Geological Activity on Pluto and Charon

Pluto Close-Up - 14 July 2015Before New Horizon’s flyby of Pluto, I noted that the dwarf planet might have geological activity. But I was unprepared for the reality. The scientists studying the little bugger have not found a single impact crater. You can see this in the image on the right. According to their calculations, this means that there must have been geological activity on Pluto within the last hundred million years — a very small amount of time in the 4.5 billion year history of the solar system. But it could be that there is geological activity going on right now.

John Spencer, a New Horizons mission scientist, explained that this is an important finding. The only place where we’ve found geologically active on cold worlds have been in moons that experience tidal heating. This is where the planet’s gravitational field constantly deforms different parts of the moon, causing the interior to heat. This is what happens on Jupiter’s closest large moon, Io. And as a result, Io is the most volcanically active place in the solar system. But there is no large object near Pluto. So where is the heat coming from that at least very recently was being expelled? We don’t know, but then we didn’t even know it was possible a couple of days ago. Spencer cheekily said at a press conference, “You do not need tidal heating to power geological activity on icy worlds. That’s a really important discovery we just made this morning.”

Charon - 14 July 2015Another interesting aspect of the whole thing is that Pluto has more nitrogen in its atmosphere than it ought to, because the gas should reach escape velocity. Before this recent flyby, New Horizon’s chief scientist Alan Stern and a colleague predicted that if they saw steep water-ice mountains with a thin volatile gas veneer, it would indicate that there is some kind of geological process that is dredging up nitrogen from the interior. Well, as you can see in the image above, Pluto has very high (two mile), very steep ice mountains. And they have a “thin frosting of nitrogen and other volatiles.” They haven’t found any “geysers” or “cryovolcanoes.” But they only just started looking.

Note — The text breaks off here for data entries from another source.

Simulation summary

Crystal	Symmetry	Functional	Remark	Energy of formation [eV/atom]	experiment
vacancy-ordered double perovskite cesium chlorostannate	-	rSCAN	-	-1.8	-
NaLiNb2O6	R3	revPBE	doubtful: it includes the strain energy of another functional's geometry	-2.5	-
Na2Li2Se3S	P3m1	PBE+D3(BJ)	doubtful: it includes the strain energy of another functional's geometry	-0.9	-
SiGeN2O	P21	MACE-MPA-0+D3(BJ) (machine-learned potential)	-	-1.2	-
ZrMoP2	P-6m2	PBE	doubtful: it includes the strain energy of another functional's geometry	-1.0	-
B2 TiRu	Pm-3m	PBE	-	-0.7	formation enthalpy = -154 kJ/mol (by calorimetry)
Na2TaNbO6	R3	PBEsol	-	-2.7	-
Sc2BiO4Cl	P4/mmm	PBE	-	-2.5	-
AlGa2N3	Imm2	SevenNet-l3i5 (machine-learned potential)	-	-0.8	-
antifluorite Rb2S	Fm-3m	PBE	-	-1.0	formation enthalpy = -83.2 kcal/mol (298 K)
B2CTe	P3m1	rev-vdW-DF2	-	0.8	-
orthorhombic platinum monosilicide	Pnma	r2SCAN	-	-0.7	formation enthalpy = -120 kJ/mol (298.15 K)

Also interesting is that Pluto’s biggest moon, Charon, shows signs of recent geological activity. It does have very clear craters. But it is nothing like our Moon. And the whole thing is amazing. Of course, the scientists have lots of theories as to why this might be. Stern mentioned the possibility of the liquid layer under both objects that are slowly solidifying and thus giving off heat. Personally, I think that sounds far fetched for Charon, but maybe works for Pluto.

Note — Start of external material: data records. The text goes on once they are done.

{"compound": "Mo4InGeC2", "space_group": "P-6m2, no. 187", "method": "r2SCAN+SOC", "ΔEf [eV/atom]": -0.08}
{"compound": "ordered Cd0.4Zn0.6Te", "space_group": "R3m, no. 160", "method": "Stillinger-Weber (force field)", "bulk modulus B [GPa]": 49}
{"compound": "Ga4AsPSb2", "space_group": "I-4", "method": "DFT-PBEsol", "calculated direct gap Eg,dir [eV]": 0.463}
{"compound": "Sr2NiCuP2", "space_group": "P-6m2, no. 187", "method": "r2SCAN+rVV10", "calculated bandgap [eV]": 0.00}
{"compound": "cadmium(II) oxide", "space_group": "P3_221, no. 154", "system": "on the lattice of HgO", "method": "r2SCAN+D3(BJ)", "near-Fermi-level density of states (DOS, window half-width ≈ 0.4 eV) [states/eV per atom]": 0.128, "maximum phonon frequency at Γ (simulation cell) [1/cm]": 415.1}
{"compound": "AlBN2", "space_group": "P3m1, no. 156", "system": "+2.25% shear strain between [11-20] and [1-100]", "method": "SCAN+rVV10", "calculated direct gap Eg,dir [eV]": 5.594}
{"compound": "Sr2Lu2Cu2Se3S3", "space_group": "Cm, no. 8", "system": "+3% uniaxial strain along [010]", "method": "HSE03+SOC", "calculated direct gap Eg,dir [eV]": 2.144}
{"compound": "Tl2At3", "space_group": "I41/amd", "method": "PET-MAD-S 1.6 (machine-learned potential)", "ΔEf [eV/atom]": -0.73}
{"compound": "Al3GaP2Sb2", "space_group": "C2, no. 5", "method": "DFT-PBEsol", "bulk modulus B [GPa]": 68}
{"compound": "SrCaAgSb", "space_group": "F-43m, no. 216", "method": "DFT-PBEsol", "ΔEf [eV/atom]": -0.69}
{"compound": "Mn2RhGe", "space_group": "P4/mmm", "method": "PET-OMat-S (machine-learned potential)", "remark": "without LO-TO splitting", "maximum zone-center phonon frequency (no LO-TO splitting) [1/cm]": 273}
{"compound": "SnBi4S7", "space_group": "P-3m1, no. 164", "method": "DFT-HSE06", "calculated direct gap Eg,dir [eV]": 1.092}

What is so cool about this is that for hundreds of years, humans have been trying to figure out the cosmos in a very systematic and rigorous way. Yet each time we get another close look at some part of the cosmos, we have major rethinking to do. As Stern noted, this new information will “send a lot of geophysicists back to the drawing boards.” And that’s wonderful! That’s the way science works: you have a theory and you stick with it until reality shows that it is wrong. But it highlights the fact that we have so much to learn, so many more spacecraft to launch, so many more theories to explode!

Afterword

I found this same thing just in terms of trying to explain how our very own planet’s magnetic field works. And I’m still researching that, trying to figure out what the hell is actually going on. It is possible to see Hamlet talking about science and not metaphysics, when he said, “There are more things in heaven and earth, Horatio, than are dreamt of in your philosophy.”